▶ [Work to be completed] Check these statements against the text below on Khodorkovsky's release and Putin. For each one, please answer yes if it agrees with the text or no if it does not, and quote the exact words that decide it. 1. The amnesty issued by the country's parliament will release about 20,000 prisoners. 2. When Khodorkovsky was the richest man in Russia, his fortune was worth $48 billion. 3. The protest staged by the Greenpeace activists and journalists was against a Russian offshore drilling operation.

▶ [Excerpt]
= = = = =

Khodorkovsky’s release, which came after he spent a decade behind bars for politically motivated convictions, depended on the whim of just one man in the Kremlin: Putin. That’s fitting, if depressing, because so did his two court convictions for shady business practices that were common among his peers at the time.

Putin is astute. For a while there, it looked as though he might have spent $48 billion on the Olympics only for it to become a tribune for complaints by a worldwide coalition of human-rights activists and other lobbies. With the games less than two months away, he is now moving to prevent that.

The country’s parliament, a rubber stamp for Putin’s wishes, this week issued an amnesty that will release about 20,000 prisoners. These will include 30 Greenpeace activists and journalists who face trial on charges of hooliganism after they staged a protest against a Russian offshore drilling operation. And last week, Russia’s Supreme Court ordered a review of the prison sentence being served by members of the all-girl punk performance band Pussy Riot, jailed last year for lip-syncing an anti-Putin song in a church.

Human-rights campaigners trying to get commercial sponsors of the Olympic Games to withdraw their support shouldn’t be deterred by Putin’s shows of magnanimity. Prisoners may be allowed to go free, but left behind is a legal system that enables the entrapment of anyone who runs afoul of the authorities, at any time, for any reason.

Putin’s law against gay “propaganda” would be suspect under any system. For Russians it is especially pernicious, as they know that such regulations are vaguely worded precisely so they can be applied at a prosecutor’s whim. In this case, that could mean punishment for an act as simple as holding hands in public.

Khodorkovsky could have faced a fresh batch of charges next year to keep him in jail when his term ends. That’s what happened in 2010. Putin, however, appears to have decided that he no longer needs to be made an example. Greenpeace and Pussy Riot, too, have served their admonitory purposes, and these acts of amnesty only serve to further demonstrate Putin’s power.

Khodorkovsky was once the richest man in Russia, with a fortune worth $15 billion. But he had the temerity to fund opposition political parties, and in 2003 he even harangued Putin on television about corruption among top government officials. Soon afterward, he was on trial. No current Russian oligarch would make the same mistake today.

The former oil magnate is no saint. His fortune was abetted by corruption — his own and that of former President Boris Yeltsin’s government. Yet these sins were ubiquitous in the Russia of the 1990s and 2000s. Justice was arbitrary, because only Khodorkovsky was chosen.

It is too much to hope that Putin will change what has thus far been a successful strategy, giving him almost unlimited, arbitrary power. Yet he must know that the health of Russian society — and the growth of the Russian economy — depends on more than one man. It depends on developing the rule of law.

= = = = =

▶ [Data shown]
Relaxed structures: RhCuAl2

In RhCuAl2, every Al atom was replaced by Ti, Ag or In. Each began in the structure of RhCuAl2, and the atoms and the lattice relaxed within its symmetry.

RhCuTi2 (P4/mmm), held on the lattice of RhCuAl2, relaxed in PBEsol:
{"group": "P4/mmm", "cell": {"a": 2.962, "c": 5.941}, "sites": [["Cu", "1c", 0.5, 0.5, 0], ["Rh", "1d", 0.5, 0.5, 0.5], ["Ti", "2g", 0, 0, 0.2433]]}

= = = = =

▶ [Worked solution]
1. Yes: "issued an amnesty that will release about 20,000 prisoners"
2. No: "once the richest man in Russia, with a fortune worth $15 billion"
3. Yes: "they staged a protest against a Russian offshore drilling operation"